The decision before President Preckwinkle and Judge Evans is not merely a fiscal one. It is one that directly impacts the security of our community and the administration of justice against those who would threaten it. I urge them to work together, with our community, and with the greater Lake View area to determine an alternative solution which would allow these courtrooms to remain in operation.

Michael J. Zink, president, East Lake View Neighbors

Buck stops where?

Tina Sfondeles’ story in “The hardest working paper in America” was an eye-opener (“Rauner task force urges rebuilding of Quincy vet home, email suggests blame shift” — May 1).
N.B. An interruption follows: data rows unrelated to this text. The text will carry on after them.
Calculated properties

* CeZrMoO6 (space group P42nm): HSE06 hybrid DFT calculated bandgap energy 1.48 eV
* Nb3Mn3C (space group I41md): r2SCAN meta-GGA calculated bandgap energy 0.00 eV
* Sr2DyCu2GaO7 (space group Ima2): HSE06 hybrid DFT (remark: 4f levels left out) calculated bandgap energy 2.79 eV
* C12H14Br2SiZr (space group C2/c): HSE06 hybrid DFT calculated bandgap energy 3.52 eV
* LiCuRu2O6 (space group Cm): HSE06 hybrid DFT calculated bandgap energy 0.00 eV
* K3Ag2HP4O14 (space group P-1): HSE06 hybrid DFT calculated bandgap energy 2.47 eV
* MgPtGe2 (space group Cmcm): r2SCAN meta-GGA calculated bandgap energy 0.00 eV
* Tl3BrCl2 (space group Immm): HSE06 hybrid DFT calculated bandgap energy 2.87 eV
* TlCaFeCl5 (space group C2/c): HSE06 hybrid DFT calculated bandgap energy 3.68 eV
* Li2CeNiO4 (space group I-4m2): HSE06 hybrid DFT calculated bandgap energy 3.84 eV
* C14H16CuN2O6 (space group P21/c): HSE06 hybrid DFT calculated bandgap energy 4.18 eV
* Ni2Cu3Zn4 (space group C2/m): r2SCAN meta-GGA calculated bandgap energy 0.00 eV
* LaTiO2N (space group P21): HSE06 hybrid DFT calculated bandgap energy 2.50 eV
* Pd5Ge (space group Cmmm): r2SCAN meta-GGA calculated bandgap energy 0.00 eV
* LiSn(PO4)(OH) (space group P-1): HSE06 hybrid DFT calculated bandgap energy 3.93 eV
* KYVBr6 (space group P-31c): HSE06 hybrid DFT calculated bandgap energy 4.04 eV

Her reporting on the blame game associated with the deadly outbreak of legionella pneumonia at the Illinois Veterans Home made me nostalgic. Nostalgic for a time when the buck stopped somewhere.

Don Anderson, Oak Park

No honor for Trump

The concept of awarding a Nobel Peace Prize to Donald J. Trump makes my head spin. To review, this is a man who wants to upgrade and expand our already massive arsenal of deadly weapons.

He’s a world leader who is threatening to blow up the Middle East by blowing up the Iranian nuclear agreement. And by pulling out of the Paris Climate Accord he’s done nothing to safeguard our planet and its inhabitants from an apocalypse far worse than international terrorism.

He doesn’t like NATO, he rails against the United Nations and he cozies up to some of the world’s most diabolical leaders, including Vladimir Putin.

He threatens global economics with the implementation of tariffs and the withdrawal of U.S. participation in trade agreements. What’s more, his anti-immigration policy inarguably smacks of racism and xenophobia.

Now what part of all this sounds like someone worthy of a Nobel Peace Prize?